Sam Wiseman allegedly assaulted the wife of the Casper City Manager during a council meeting two weeks ago, then vowed to never attend another council meeting after the district attorney declined to prosecute.

Tuesday, Wiseman not only attended, but spoke and castigated the council and City Manager John Patterson and his wife Cindy.

He referred to council's approval on May 5 of an amendment to allow the city to cover punitive damages in civil lawsuits against its contract employees -- city manager, city attorneys and municipal judges.

Acting City Attorney Judy Studer said the amendment would codify what already exists in state law about the city's ability to pay for punitive damages.

Critics said it directly affected Patterson, and would put city taxpayers on the hook if he lost a federal civil lawsuit filed council member Craig Hedquist. Patterson allegegly retaliated against Hedquist for freely speaking about city management after his election in November 2012, according to the lawsuit.

One critic, former council member Keith Goodenough said the council should have tabled the proposal to seek other legal opinions.

Others criticized the council for putting the amendment on the consent agenda that precluded public comment.

Those who opposed the amendment left in a group. They were standing in the lobby outside the council chambers when Cindy Patterson exited the restroom and began taking pictures of those in the group.

Then it all went nuts.

Cindy called John, saying she was being harassed. John came into the council chambers to yell that his wife had been assaulted.

"Unhappily, for poor Sam Wiseman, he fell afoul of Madame Patterson's too proximate photo-detective-like approach in her zeal to garner evidence of who it was that might be among those persons vocal in the public who would have the temerity to attempt to thwart Team Patterson's victory triumph or to rain on their parade," he said.

Wiseman had never made any comment in any council meeting, but he wound up being the object of a criminal proceeding that was later dropped.

"Not a single council member inquired as to what had happened outside the council chambers," he said. "Only Mrs. Patterson and Mr. Wiseman had been present in the 500-square-foot city hall antechamber. No one asked what happened."

Instead, council went along with John Patterson's loud declaration that his wife had been assaulted, he said.

"An apology is due from the council to me. I thank you for the time you have allotted to me, and I hope I have made myself clear," Wiseman said.

Hedquist was the first and only one to apologize.

"If anybody should understand how this operates, it's me," Hedquist said.

"I won't say anything against anybody else here, but I should have way known better, so I completely apologize," he said.

Wiseman thanked Hedquist, who wasn't done.

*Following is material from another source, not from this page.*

VW2S3Se3 (space group Cm, #8), biaxial ε∥ = +1.5%, (100) plane by r²SCAN+D3(BJ) → a 15.45 angstrom, lattice parameter b 3.292 angstrom, cell length c 7.458 angstrom, theoretical density 7.144 g/cm3, ⟨dNN⟩ 2.421 angstrom, minimum distance from W to its nearest neighbors 2.372 angstrom
VAuS2 (space group R-3m, #166), at p = 15 GPa by r²SCAN → a 3.051 angstrom, cell length c 22.46 angstrom, theoretical density 8.587 g/cm3, ⟨dNN⟩ 2.284 angstrom, minimum distance from V to its nearest neighbors 2.280 angstrom, largest V–ligand distance in the first coordination shell 2.280 angstrom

"There is no reason that anybody shouldn't be able to say what ever they want because that is part of the Constitution. All this other gay garbage that you guys want to do is a joke," Hedquist said.

Several council members told Wiseman they were not involved in the incident and the subsequent investigation, and therefore had nothing to apologize for.

Daniel Sandoval noted the irony of the drama as a result of council's voting to adopt the punitive damages amendment to city employee contracts.

"A lot of the Patterson detractors would like nothing more than to see him go," Sandoval said.

Yet the city's employment contract as it was written essentially kept Patterson as a contract employee, he said.

"We were actually doing his detractors a favor," Sandoval said. "And I just find it ironic that we came under such fire. It's an example of feeling instead of thinking, because if you thought it through, we're giving a lot of the critics exactly what they want because now he can leave."